* Activity
List every person whose first and last names both appear in the article on 3D printed guns and proposed changes to US arms export rules.

* Source document
● ● ●

July 9, 2015 | By Alec

Of all the initiatives and developments in the 3D printing world, none have caused as much headaches as 3D printed guns. Especially law makers in the US have been scratching their heads about what to do with them in regards to the second amendment. Should they be banned because they are impossible to keep track of? But it looks like a solution is on the horizon, because the US State Deparment has proposed revisions to International Traffic in Arms which will, among other things, effectively outlaw 3D printed guns.

Up to now, responses to the theoretical dangers of 3D printed guns have been mixed. Of course Japan sent a student to jail last year in a highly publicized case,but little has been done in the US. California recently passed aGhost Gun bill, but it remains unclear how that will be implemented. Lawmaker Steve Israel’s (D-New York) 2013 bill to prohibit the manufacturing of 3D printed guns failed to be adopted. In the absence of clear laws, FedEx and UPS took it upon themselves to refuse shipping machines to infamous 3D printer of guns Defense Distributed. The company’s founder Cody Wilson of course became famous in his own right by developing a 3D printed gun that can fire multiple .380 caliber rounds. The blueprints for this and other guns were distributed through his website and were a huge hit.

But this new initiative should make things clearer than ever before. The revisions – which can be found here – essentially focus on the digital transmission of technical data.  The State Department has revealed that these new rules would restrict exactly what information can be exported out the US, and posting schematics for 3D printable guns is obviously one way in which military data is exported. In the public notice, the State Department defends the revision of the definition of an export as an attempt to ‘remove activities associated with a defense article's further movement or release outside the United States, including any technical data posted on the Internet.’

In accordance with the law, US citizens have the right to respond to the propsed changes by emailing DDTCPublicComments@state.gov with the following subject line: ITAR Amendment -Revisions to Definitions; Data Transmission and Storage. Comments will be accepted until 3 August 2015.

The timing of this revision is interesting, as Defense Distributed has been reappearing in the news over the last few days. Wilson and his team of lawyers – financed by a number of Second Amendment lobby groups – have been seeking to take this very issue to court. Over two years ago, the State Department ordered Wilson to remove his blueprints, but is now citing the First, Second and Fifth Amendments to defend his plastic guns. In an attempt to steer public opinion, he even appeared on Fox News last week to accuse the Obama administration of seeking to control public speech about guns on the Internet.

In a court in Texas this week, Wilson’s attorneys filed a preliminary injunction to halt this particular reading of the International Traffic Arms Regulations by focusing on free speech. 'Americans have always been free to exchange information about firearms and manufacture their own arms,’ Alan Gottlieb, SAF executive vice president, told guns.com. ‘“We also have an expectation that any speech regulations be spelled out clearly, and that individuals be provided basic procedural protections if their government claims a power to silence them.’

However, the outcome of this lawsuit and the rule changes are difficult to predict. ‘I can imagine any number of ways this might get decided and the judge could imagine a few others,’ Alan Gura, the lead attorney behind Defense Distributed’s case, said. ‘There’s really no way to predict the outcome.’ But taking the proposed revisions to the law into account, it seems like the legal status of 3D printed guns will be decided in the near future.

● ● ●

* Listed entries
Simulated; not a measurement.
{"molecule": "MoF4(OH)", "what": "The cross section and rate for the ionisation of tetrafluoro(hydroxo)molybdenum by electrons, with its polarisability, in the gas", "formula": "HF4MoO", "ligands": {"OH": "hydroxo"}, "about": "Each species is calculated as one molecule in vacuum, in its lowest form found. Molecules are chosen to fill series, and some have never been made.", "series": ["The ions of MF4(OH), in the gas", "The ions of MoF4X, in the gas", "The ions of MoFₙ(OH), in the gas"], "method": {"structure": "The lowest form found of the neutral, a doublet, from starts that the learned potential OrbMol-v2 proposed. It was relaxed in ωB97X-D3(BJ), in PySCF.", "cross_section": "The binary-encounter-Bethe (BEB) model of Kim and Rudd (Phys. Rev. A 50, 3954), a formula with no fitted constant, on the binding and kinetic energies of Hartree–Fock orbitals from PySCF 2.15.1. Those are in def2-TZVP. The highest level is moved to ωB97M-V's vertical ionisation energy, and the others keep Hartree–Fock's, which are often too deep. The rates depend strongly on those levels, so they're rougher than the peak. It's the total over all the ions that a collision gives, but leaves out excitation followed by autoionisation. Atoms beyond Ne have that basis uncontracted, and SBKJC core potentials, after Huo and Kim (Chem. Phys. Lett. 319, 576). Ionisation from those cores is left out. With a transition metal, Hartree–Fock can settle in another electronic state than DFT's, which wasn't tested for here. Where a repeat of such a molecule found another state, the peak moved by up to 14%.", "dipole_and_polarisability": "ωB97M-V without its VV10 term, in PySCF, with all electrons in x2c-TZVPPall and diffuse functions. The polarisability is the electronic part alone, from the dipole in small static fields."}, "checks_against_measurements": ["On 1 measured peak cross section of a transition metal's compound, BEB is off by 0.30 Å² (2.0%), but that is too few to judge.", "The rates, and the cross sections away from the peak, aren't checked.", "On 16 measured polarisabilities (of hydrides, halides, three metallocenes and OsO4), ωB97M-V is off by a mean of 0.31 Å³ (3.6%), which passes the limit of 6% that was set beforehand, as do its trends. It had no case like this one, so this counts as unchecked."], "doubts": ["Some of these results are doubtful; see the notes after them."], "vertical_ionisation_energy_eV": {"ωB97M-V": 10.26, "PBE0-D3(BJ)": 10.09, "r²SCAN-D4": 9.57, "B2GP-PLYP-D3(BJ)": 9.84, "CCSD(T)": 10.03}, "Hartree–Fock_orbitals_[binding_eV,kinetic_eV,electrons]": [[13.8, 80.2, 1, "moved to the ionisation energy"], [15.9, 63.0, 2], [16.2, 72.9, 1], [16.5, 72.4, 1], [17.3, 84.9, 7], [18.0, 75.0, 1], [18.4, 81.9, 2], [19.0, 83.0, 4], [19.5, 76.9, 2], [20.0, 73.5, 2], [20.4, 74.9, 4], [20.9, 58.4, 1], [21.2, 78.4, 2], [21.7, 57.2, 1], [37.7, 75.7, 2], [41.9, 108.4, 2], [43.1, 106.1, 4], [44.2, 105.7, 2], [55.9, 51.1, 2], [58.1, 51.3, 3], [58.8, 50.8, 1], [88.9, 33.4, 2], [561.9, 794.5, 2], [716.2, 1013.4, 8]], "BEB_cross_section_Å²": {"12 eV": 0.0584, "15 eV": 0.159, "20 eV": 0.77, "30 eV": 3.38, "50 eV": 6.38, "70 eV": 7.77, "100 eV": 8.53, "200 eV": 8.03, "500 eV": 5.4, "1000 eV": 3.46}, "its_peak": {"eV": 120, "Å²": 8.62}, "BEB_rate_coefficient_for_Maxwellian_electrons_m³_per_s": {"kT = 2 eV": {"value": 3.4e-17, "with_the_methods'_highest_and_lowest_ionisation_energies": [3.4e-17, 4.8e-17]}, "kT = 3 eV": {"value": 3.7e-16, "with_the_methods'_highest_and_lowest_ionisation_energies": [3.7e-16, 4.5e-16]}, "kT = 5 eV": {"value": 3.9e-15, "with_the_methods'_highest_and_lowest_ionisation_energies": [3.9e-15, 4.2e-15]}, "kT = 10 eV": {"value": 3.2e-14, "with_the_methods'_highest_and_lowest_ionisation_energies": [3.2e-14, 3.3e-14]}}, "in_ωB97M-V": {"dipole_moment_D": 1.43, "mean_polarisability_Å³": 7.0}, "atoms_in_ωB97X-D3(BJ)_Å": "Mo 0.000 0.000 0.000; F 0.200 0.485 -1.732; F 1.876 -0.045 0.199; F -1.854 0.072 -0.173; F -0.117 -1.619 0.800; O 0.009 1.410 1.173; H 0.900 1.644 1.477", "notes_on_the_results": {"doubts": ["CCSD(T) is unsure, since its triples move it by 0.76 eV for the vertical ionisation energy."]}, "run_times": ["ωB97X-D3(BJ) relaxations of a neutral species, with its vibrations, and its single points in four functionals and with spin–orbit coupling, and its ions at that structure, its Hartree–Fock orbitals and its dipole in small fields, in PySCF (7 atoms): 940 s on 8 vCPUs (Intel Xeon)."]}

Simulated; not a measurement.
{"formula": "CsNa8B21O36", "space_group": "I-4", "property": "point defect", "of": {"defect": "Cs on Na's site", "site": ["Na", "8g", 0.1734, 0.2119, 0.262]}, "method": {"name": "HSE06 supercell at one k-point, with the atoms held where r²SCAN left them after a search in PBEsol, and corrected for its size", "program": "VASP 6.6.1, with our DFT code for the band gap and the permittivities, and pydefect 0.10.1 for the correction"}, "notes": ["An electron that might trap itself beside it wasn't sought.", "The remaining notes are on the crystal's structure and ground state.", "The gap in r²SCAN is typically 20 to 30% too narrow, by our tests."], "caution": "Some of these results are doubtful; see the notes after them.", "structure": {"cell": {"a": 15.045, "c": 6.599}, "sites": [["Cs", "2a", 0, 0, 0], ["Na", "8g", 0.1025, 0.3925, 0.9528], ["Na", "8g", 0.1734, 0.2119, 0.262], ["B", "2c", 0, 0.5, 0.25], ["B", "8g", 0.0177, 0.7851, 0.4811], ["B", "8g", 0.0463, 0.7374, 0.8413], ["B", "8g", 0.0878, 0.6135, 0.0722], ["B", "8g", 0.1044, 0.2131, 0.7226], ["B", "8g", 0.1182, 0.7688, 0.1728], ["O", "8g", 0.0258, 0.4225, 0.3735], ["O", "8g", 0.0414, 0.8021, 0.2892], ["O", "8g", 0.0501, 0.2436, 0.8709], ["O", "8g", 0.0559, 0.6407, 0.8878], ["O", "8g", 0.0708, 0.1952, 0.5305], ["O", "8g", 0.0722, 0.7503, 0.626], ["O", "8g", 0.1034, 0.7909, 0.9629], ["O", "8g", 0.1286, 0.6708, 0.2031], ["O", "8g", 0.193, 0.2024, 0.7541]], "relaxed_in": "r²SCAN", "starting_structure": "a calculated one from the Open Quantum Materials Database"}, "values": {"stable_charges": null, "transition_levels": null}, "ground_state": {"method": "r²SCAN", "program": "our DFT code", "energy_above_hull_meV_per_atom": 0, "magnetic_order": "none"}, "notes_on_the_results": {"notes": ["Charges from +2 to −2 were calculated, in a supercell of 132 atoms whose images lie 11.1 Å apart. There, at one mean-value k-point, away from Γ, VASP relaxed 17 defect structures with PBEsol, and then, with r²SCAN, the best at each charge that the defect held. A relaxation stops, often at its first step in the second functional, once it is predicted to gain under 4 meV more in the first or 8 meV in the second, and that gain is counted. One that runs out of steps may have up to 50 meV left. The size correction (after Kumagai and Oba) uses a static permittivity of 7.7 to 8.4 by axis. Of two sites it is on the one that is lowest at a charge of 0, by 0.78 eV in PBEsol. Its other charges were started only there, and on another site its levels may differ.", "VASP then ran HSE06 on two of the defect's structures and on the perfect cell, with the atoms held. Those are the states that were stable in r²SCAN or might become so, and the hybrid hasn't tested any other charge. The valence-band top is the perfect cell's highest level, moved by r²SCAN's step from its k-point to the true top, and the gap of 6.6 eV is HSE06's by our DFT code.", "Its levels in HSE06 aren't settled, since the study in r²SCAN, with self-interaction taken out, traps a hole on it, and the hybrid binds it less than that study does, and by under 0.6 eV if at all, on a structure from that study.", "Counting from the valence-band top, the study from r²SCAN's energies, in the same gap, has (+1/0) at 1.56 eV. That study's energy at a charge of +1 isn't plain r²SCAN's, whose self-interaction tends to spread a carrier. The trapped hole's energy is taken from its orbital, as calculated in the same structure without that carrier. Not all of that study's levels are settled.", "These further numbers aren't settled. By HSE06's own states, at +1 and 0, (+1/0) lies 0.46 eV above the valence-band top."], "on_the_method": {"known_error": "This sort of defect wasn't checked systematically, but donors' levels deeper than 0.1 eV were 0.3 eV from measured ones on average, and anion vacancies' 0.5 eV."}}, "run_times": {"this_property": ["Our DFT code, r²SCAN single point (66 atoms, 24 k-points): 8 s on 16 vCPUs (AMD EPYC).", "Our DFT code, HSE06 single point (66 atoms, 3×3×3 k-mesh): 4.5 min on 32 vCPUs (Intel Xeon).", "Our DFT code, r²SCAN single point with band energies (66 atoms, 24 k-points, bands at 4 k-points): 14 s on 16 vCPUs (AMD EPYC).", "Our DFT code, r²SCAN DFPT Γ-point phonons, permittivity and Born charges with their ground state (66 atoms, 24 k-points): 1.9 h on 16 vCPUs (AMD EPYC).", "pydefect, finite-size charge corrections, 23 runs: 2 to 5 s each on 4 vCPUs, summing to 71 s.", "Its runs, timed or not, include those on the perfect crystal, and the semilocal search for the defect's structures."]}}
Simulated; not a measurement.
{"formula": "K2AgAlH6", "space_group": "I4/mmm", "property": "relaxed structure and formation energy", "method": {"name": "r²SCAN", "program": "dft", "known_error": "On compounds other than oxides and halides in our tests, it missed measured formation enthalpies by 0.06 eV per atom and volumes by 1.6% on average. Its competing phases and elements may have used any of our builds. Put on one zero, their energies agreed within 0.13 meV per atom in nine of ten, but about one magnetic run in fifty ended in another state."}, "notes": ["A learned potential took the relaxation's first steps, and DFT finished it. No distortion of lower symmetry was looked for, except any that an order of spins or orbitals brings, so the crystal may be unstable against one.", "The hull is built from a list of measured and predicted phases of these elements, in the same method. Most of those were relaxed by a learned potential and then loosely by DFT, which in a few left the potential's cell as it was.", "In our tests the cohesive energies of 22 transition metals missed by 0.4 eV per atom on average, and a compound carries its elements' errors in proportion.", "The formation energy leaves out zero-point energy, which matters with so much hydrogen.", "A label such as H1 counts that element's sites, in the structure's order.", "The formation energy is relative to bcc K, fcc Ag, fcc Al and H₂ molecules.", "Our list of phases has no other structure of this formula, so none was compared."], "values": {"formation_energy_eV_per_atom": -0.191, "energy_above_hull_meV_per_atom": 63, "cohesive_energy_eV_per_atom": 2.41, "band_gap_eV": 0.86, "gap_is_direct": false, "least_direct_gap_eV": 1.71, "density_g_per_cm3": 2.9, "volume_Å3_per_atom": 12.56, "magnetic_order": "none", "dimensions_of_bonding": 3, "is_polar": false, "nearest_neighbours_Å": {"Al–H": 1.75, "Ag–H": 1.83, "K–H": 2.79}, "neighbours": {"K": "12 H (8 at 2.79 and 4 at 2.91 Å) [distorted KH₁₂ cuboctahedron]", "Ag": "6 H (2 at 1.83 and 4 at 2.37 Å)", "Al": "6 H (4 at 1.75 and 2 at 1.87 Å) [AlH₆ octahedron]", "H1": "1 Ag at 1.83 Å, 1 Al at 1.87 Å and 4 K at 2.91 Å", "H2": "1 Al at 1.75 Å, 1 Ag at 2.37 Å and 4 K at 2.79 Å"}, "shortest_distances_of_other_pairs_Å": {"K–Ag": 3.45, "K–Al": 3.45, "K–K": 3.7, "Ag–Al": 3.7}, "lowest_mixture_of_other_formulas": [{"formula": "K2AlH5", "space_group": "P4/mmm", "share_of_atoms": 0.8, "formation_energy_eV_per_atom": -0.317, "structure_is_by_analogy": true}, {"formula": "Ag", "share_of_atoms": 0.1}, {"formula": "H2", "share_of_atoms": 0.1}], "energy_above_that_mixture_meV_per_atom": 63}, "structure": {"cell": {"a": 5.825, "c": 7.402}, "sites": [["K", "4d", 0, 0.5, 0.25], ["Ag", "2a", 0, 0, 0], ["Al", "2b", 0, 0, 0.5], ["H", "4e", 0, 0, 0.2472], ["H", "8h", 0.288, 0.288, 0]], "relaxed_in": "r²SCAN", "before_relaxation": {"source": "a calculated one from the Alexandria database", "space_group": "I4/mmm", "cell": {"a": 5.797, "c": 7.47}, "sites": [["K", "4d", 0, 0.5, 0.25], ["Ag", "2a", 0, 0, 0], ["Al", "2b", 0, 0, 0.5], ["H", "4e", 0, 0, 0.2481], ["H", "8h", 0.2852, 0.2852, 0]]}}, "notes_on_the_results": {"notes": ["Through its 6 H, Ag shares corners with 6 Al. Through its 6 H, Al shares corners with 6 Ag. That count leaves out K.", "No moments survive from a start with parallel spins.", "The band gap is indirect, from the zone-boundary point k = (0.5, 0.5, 0) to a point near k = (0, 0, 0.13). The least direct gap lies at a point near k = (0.13, 0.13, 0). Here k is in the reciprocal axes of the conventional cell.", "At its size, the gap in r²SCAN is typically 20 to 40% too narrow, by our tests, and can be under half the real one."]}, "run_times": {"relaxation_and_ground_state": ["The learned potential PET-MAD, first guess at the structure, which DFT may not use (10 atoms): 15 s on 4 vCPUs (AMD EPYC).", "r²SCAN single point, 3 runs (10 atoms): from 6 s (75 k-points, spin-polarised) to 6 s (7×7×7 k-mesh) on 4 vCPUs (Intel Xeon), summing to 18 s.", "r²SCAN relaxation (10 atoms, 144 k-points, 6 steps): 9 s on 4 vCPUs (Intel Xeon).", "r²SCAN single point with band energies, 4 runs (10 atoms, 192 k-points): from 5 s (bands at 14 k-points) to 11 s (bands at 107 k-points) on 4 vCPUs (Intel Xeon), summing to 29 s.", "Together these used 4.7 vCPU-minutes."]}}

● ● ●

* Task output
- Steve Israel
- Cody Wilson
- Alan Gottlieb
- Alan Gura